5.2 The Board will appoint no fewer than three members of the Committee comprising three Non-Executive Members of the Board. Other members of the Committee need not be members of the Board, but they may be.
5.3 Members are required to attend a minimum of 75% of meetings, other than absence due to sickness.
5.4 Members may nominate deputies to represent them in their absence and make decisions on their behalf, subject to the approval of the Chair.
5.5 Neither the Chair of the Board, nor employees of the ICB will be members of the Committee.
5.6 Members will possess between them knowledge, skills and experience in: accounting, risk management, internal, external audit; and technical or specialist issues pertinent to the ICB’s business. When determining the membership of the Committee, active consideration will be made to diversity and equality.
Chair and Vice Chair
5.7 The Committee will be chaired by a Non-Executive Member of the Board appointed on account of their specific knowledge skills and experience making them suitable to chair the Committee.
5.8 The Chair of the Committee shall be independent and therefore may not chair any other committees. In so far as it is possible, they will not be a member of any other committee.
5.9 If the Chair is absent or is disqualified from participating by a conflict of interest, a Chair shall be nominated by other members attending that meeting and any potential conflicts regarding independence by way of being a Chair of other Committees shall be noted.
5.10 The Chair will be responsible for agreeing the agenda and ensuring matters discussed meet the objectives as set out in these ToR.
Attendees
5.11 The Committee shall have the following non-voting attendees (as and when required):
• Chief Finance Officer or their nominated deputy;
• Senior Governance Advisor;
• Representatives of both internal and external audit;
• Individuals who lead on risk management and counter fraud matters;
• Other directors and/or managers as appropriate.
5.12 Attendees may present at meetings and contribute to the relevant discussions but are not allowed to participate in any formal vote.
5.13 Attendees may nominate deputies to represent them in their absence, with agreement of the Chair.

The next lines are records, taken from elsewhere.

Calculated properties

Ge1 Pb1 Te2 Tl2, freestanding sheet, uniaxial strain εxx = -2.4%, x ∥ shortest lattice vector by PBEsol -> calculated band gap 0.0 eV
Al1 As1 In2 P2 [Cm, #8], +2% [010] uniaxial strain, lateral dimensions fixed by PBE0 -> calculated band gap 2.4 eV
Bi1 Mn2 O6 Sr1 [I4mm, #107], uniaxially strained by -3.6% along [100] by HSE06 -> calculated band gap 0.0 eV
Mo1 O6 Tl2 [P-31m, #162] by PBEsol -> calculated band gap 1.0 eV
HfWGeSiO8 [P-1] by r2SCAN -> calculated band gap 0.0 eV
Al1 O3 Y1 [R-3c, #167] by r2SCAN -> calculated band gap 5.7 eV
Al1 Se1 [C2/m, #12] by GW (G0W0 from LDA) -> calculated band gap 2.2 eV
Cs2Au2I3Cl3 [Fmm2] by PBE0@PBE -> calculated band gap 2.3 eV
Mg2 O3 Zn1 [C2/m, #12], -3% (001) biaxial strain by PBEsol -> calculated band gap 2.9 eV
Cd1 Pb1 S1 Se1 [P3m1, #156] by HSEsol -> calculated band gap 1.5 eV
ordered In0.5Al0.5Sn2O [P-6m2, #187] by r2SCAN -> calculated band gap 0.0 eV
Cd3 S2 Se1 [P3m1, #156], (0001) biaxial strain, ε∥ = +1.5%, ε⊥ = 0 by LDA -> calculated band gap 0.4 eV
Cr3 P1 [I-4, #82] by LDA (remark: doubtful) -> calculated band gap 0.0 eV
wurtzite GaAs [P63mc], -0.8% uniaxial strain along [1-100] by HSE06@PBE -> calculated band gap 1.1 eV [experimental value: unstrained GaAs (ZnS type, F-43m): band gap = 1.35 eV (298 K)]
B2 ZnPd [Pm-3m] by LDA -> calculated band gap 0.0 eV
Mo1 Ta2 [P-3m1, #164] by LDA -> calculated band gap 0.0 eV
Ga1 Sb1, uniaxially strained by +3% along [001] by PBE+D3(BJ) -> calculated band gap 0.0 eV [experimental value: unstrained Ga1 Sb1 (zincblende, F-43m): band gap = 0.81 eV (4 K)]
KSbCrO3 [Imm2] by PBE -> calculated band gap 0.0 eV
ordered Ga0.75Al0.25N [P3m1, #156] by PBE -> calculated band gap 2.3 eV [experimental value: Ga0.75Al0.25N (alloy, amorphous): optical gap = 4.1 eV (film, from transmission cutoff near 300 nm, UV-visible transmission)]
zinc-blende HfC by HSE06@PBE (remark: doubtful: the step to a band edge, which was taken from another method's bands, may not hold here) -> calculated band gap 1.0 eV
HfZrNi2Sn2 [R3m], +2% uniaxial strain along [0001], other dimensions held by GW (G0W0 from PBE) -> calculated band gap 0.8 eV
NaCl-type MgSe by GW (G0W0 from PBEsol) -> calculated band gap 2.9 eV [experimental value: MgSe (zinc blende, F-43m): band gap = 4.05 eV (300 K)]
Cu1 Te2 Y1 [P3m1, #156] by PBE0 -> calculated band gap 1.7 eV [experimental value: Cu1 Te2 Y1 (low-temperature trigonal, P-3m1): band gap = 0.6 eV (ceramic)]
Hf1 S2 Te1, freestanding sheet by r2SCAN (remark: doubtful: so small a gap may close between the k-points) -> calculated band gap 0.1 eV
BaPbHf2O6 [P4/mmm], at 5 GPa by HSE06@PBE -> calculated band gap 5.0 eV
Co3 O6 Pd2 Pt1 [C2/m, #12] by LDA -> calculated band gap 0.0 eV
gamma-Ge3N4 by r2SCAN+D3(BJ) -> calculated band gap 2.7 eV
TaVC2 [R-3m] by r2SCAN -> calculated band gap 0.0 eV
inverse trirutile Fe2TeO6, FM ordering by r2SCAN+rVV10 -> calculated band gap 0.0 eV
In1 S2 Sc1 Se1 [P2/m, #10], using the ScGaS2Se cell parameters by PBEsol -> calculated band gap 0.0 eV
Cu1 Rh1 [P63/mmc, #194] by PBEsol -> calculated band gap 0.0 eV
ordered CdSe0.75S0.25 [P-43m, #215], (001) biaxial strain, ε∥ = +1%, ε⊥ = 0 by HSE06@PBE -> calculated band gap 1.3 eV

5.14 Other individuals may be invited to attend all or part of any meeting as and when appropriate to assist it with its discussions on any particular matter including representatives from the Health and Wellbeing Board(s), Secondary and Community Providers.
5.15 The Committee may invite or allow people to attend meetings as observers. Observers may not present at meetings, contribute to any discussion or participate in any formal vote.
5.16 The Chief Executive should be invited to attend the meeting at least annually.
5.17 The Chair of the ICB may also be invited to attend one meeting each year in order to gain an understanding of the Committee’s operations.
5.18 The Chair may ask any or all of those who normally attend, but who are not members, to withdraw to facilitate open and frank discussion of particular matters.
Access
5.19 Regardless of attendance, External Audit, Internal Audit, Local Counter Fraud and Security Management providers will have full and unrestricted rights of access to the Committee.
6. Meeting Frequency, Quoracy and Decisions
6.1 The Committee will meet a minimum four times a year and arrangements and notice for calling meetings are set out in the Standing Orders.. Additional meetings may take place as required.
6.2 The Board, Chair or Chief Executive may ask the Committee to convene further meetings to discuss particular issues on which they want the Committee’s advice.
6.3 The Committees may choose to meet physically, at its discretion. However, by default, the Committees will be held virtually. Meetings, unless previously agreed by the Chair, will be held virtually via MS Teams or suitable alternative platform.
Quorum
6.4 For a meeting to be quorate a minimum of two Non-Executive Members of the Board are required, including the Chair or Vice Chair of the Committee.
6.5 If any member of the Committee has been disqualified from participating in an item on the agenda, by reason of a declaration of conflicts of interest, then that individual shall no longer count towards the quorum.
6.6 If the quorum has not been reached, then the meeting may proceed if those attending agree, but no decisions may be taken.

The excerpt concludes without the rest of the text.